By reading Harris I understand a community to be a kind of unspoken relationship or bond between certain groups of people. It can be divided in to two communities; “interpretive community” where like minded people with same values and beliefs are grouped together, and “speech community” where people that are living in same space and time are grouped together. I understand it as the one most people are drawn to is the interpretive community where they can find people sharing their views of what is “normal” or “abnormal”. A community is where alike people turn to as a comfort and where they also can identify themselves as individuals but also see others acting, thinking, and believing alike themselves. However, individuals can belong to and identify themselves to more than one community. Communities can be both small and big such as “English 254 class community” or “US upper-class community”.

I see myself belonging to many different communities, big as small. On the big spectrum I identify myself as being a part of “the Swedish middle-class community” and also “Swedes in America-community”. Smaller communities I understand myself to belong to are for an example “English 254 community” or “UNL International student’s community”. Either a big or small community, all the communities I identify myself with is ones that I feel like I am surrounded with people thinking the way I do and view the world the way I do. These different communities I understand come from social status, culture, values and beliefs, and educational status.

Writing and language play a role in making communities since different communities value the tone and the way of communicating differently. I would assume this probably has to do with what certain groups of people see as “normal” or not. For an example, in a community of a university the tone and way of communicating is probably more sophisticated and grammatically correct compared to e.g. a sports community, such as a football team, where grammar isn't in the focus and slang might be used acceptably more often.

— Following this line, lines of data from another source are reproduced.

Q: What does ML-DD-RSH-CAM with spin-orbit coupling give for Cu2MgSiTe3S (Cm, #8)?
A: The estimated band gap is 1.85 eV.

Task: estimate the ML-HSE06 on a learned potential's paths result for O migration by the vacancy mechanism in CrGeMoO6 (C2/m) (charge: -2, path: the easiest).
Answer: migration barrier 1.19 eV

Estimates, from a fitted model

For each compound: ML-estimated high-frequency dielectric constant; ML-estimated polycrystalline bulk modulus [GPa]
TiH4CsN3 = 3.89 34.5
Mn(AgF4)F = 3.03 31.4
Mn2MoP2H2O9 = 3.19 71
K3Br3ClF13 = 2.25 14.8
LaBe2I3Br4 = 3.64 14.5
YbReSe2Cl15 = 3.88 11.3
LiMnCrTe3 = 11.2 37.5
Ag0.8Na0.2F = 2.87 56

After reading Harris I believe that every individual is a part of a community. I believe that it is also important for the individual to feel a part of a community according to identify themselves and find safety in life. 

1 comment:

  1. Ellen,
    I both love and am fascinated by how communal you already seem to understand your work as a writer to be. You want to write with others around and want to discuss ideas with other people. These are all interesting marks of thinking about writing as communal act and they're not the way I think everyone would think about writing. I wonder if what effect thinking about writing in that way has on our writing or idea development? That is you're not Emily Dickinson--up in a tower somewhere drinking your scotch, smoking, and writing by yourself--so how does that change or impact your understanding of what work writing does int he world? Or how you write? Or does it matter all?

    I think it's interesting that you point out a distinction between an "interpretive community" and a "speech community" and see yourself--in fact, most of us--as more drawn to the interpretive kind. This is interesting because the interpretive ones you point out as ones you identify with, are ones that also seem very speech/location-centered. Is there such thing as pure "speech communities" or pure "interpretive ones"? Does this distinction really matter? If so, how?